Question

A particle is thrown vertically upwards with a speed
of 10 m/s from top of a tower of height
20 m. One second after the projection, wind starts
blowing horizontally and imparts a constant
horizontal acceleration 10 m/s2 (along with gravity)
to the particle. The distance from the foot of the
tower, where the particle strikes the ground is
(g = 10 m/s2)​

Answer 1

Answer:

25 m

Explanation:

Time taken will remain same for both the motion(horizontal and vertical).

 For vertical motion: it is thrown upwards with the velocity of 10 m/s. At the highest point, velocity is 0

⇒ v = u + at     ⇒ 0 = 10 + (-10)t

⇒ t = 1 sec,    S = 5 cm  

t = 1 is that point from which the horizontal acceleration starts.

● **TRY IT**
List every numerical value given in the problem statement of the projectile text, each with the quantity it describes.

● **DATASET RECORDS**
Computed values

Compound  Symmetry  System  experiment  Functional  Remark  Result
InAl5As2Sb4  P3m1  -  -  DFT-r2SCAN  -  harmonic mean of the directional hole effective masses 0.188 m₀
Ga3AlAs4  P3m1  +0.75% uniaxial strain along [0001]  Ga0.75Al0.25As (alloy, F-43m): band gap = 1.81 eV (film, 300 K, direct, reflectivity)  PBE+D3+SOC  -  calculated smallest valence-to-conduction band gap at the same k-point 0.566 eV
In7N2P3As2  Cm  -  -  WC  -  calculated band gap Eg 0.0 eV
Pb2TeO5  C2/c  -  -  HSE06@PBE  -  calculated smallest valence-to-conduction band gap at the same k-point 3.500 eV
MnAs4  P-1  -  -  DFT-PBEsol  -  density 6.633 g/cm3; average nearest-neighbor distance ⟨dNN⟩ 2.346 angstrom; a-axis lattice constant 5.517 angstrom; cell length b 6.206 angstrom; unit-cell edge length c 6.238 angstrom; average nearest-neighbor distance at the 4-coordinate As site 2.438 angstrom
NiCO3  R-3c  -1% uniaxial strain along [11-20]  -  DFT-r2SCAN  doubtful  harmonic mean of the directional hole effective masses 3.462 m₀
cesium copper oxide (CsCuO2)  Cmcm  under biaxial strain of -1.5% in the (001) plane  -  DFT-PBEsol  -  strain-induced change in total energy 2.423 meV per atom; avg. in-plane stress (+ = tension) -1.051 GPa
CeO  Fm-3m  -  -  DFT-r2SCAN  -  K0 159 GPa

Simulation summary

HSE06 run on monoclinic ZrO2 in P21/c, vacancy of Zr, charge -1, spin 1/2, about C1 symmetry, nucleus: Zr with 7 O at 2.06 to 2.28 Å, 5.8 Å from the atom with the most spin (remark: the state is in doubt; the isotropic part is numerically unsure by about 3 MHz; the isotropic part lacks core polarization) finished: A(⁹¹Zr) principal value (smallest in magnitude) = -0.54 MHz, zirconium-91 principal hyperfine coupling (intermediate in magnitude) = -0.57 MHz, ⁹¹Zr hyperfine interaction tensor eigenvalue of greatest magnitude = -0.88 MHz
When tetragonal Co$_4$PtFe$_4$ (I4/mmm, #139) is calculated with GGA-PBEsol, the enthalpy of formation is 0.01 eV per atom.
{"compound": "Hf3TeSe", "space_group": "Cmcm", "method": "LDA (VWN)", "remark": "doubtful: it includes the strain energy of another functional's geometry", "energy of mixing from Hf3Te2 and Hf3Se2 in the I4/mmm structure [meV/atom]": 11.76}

● **WRITTEN ANSWER**
- 10 m/s: the upward speed at which the particle is thrown
- 20 m: the height of the tower
- One second: the time after projection when the wind starts blowing
- 10 m/s2: the constant horizontal acceleration imparted by the wind
- 10 m/s2: g, the acceleration due to gravity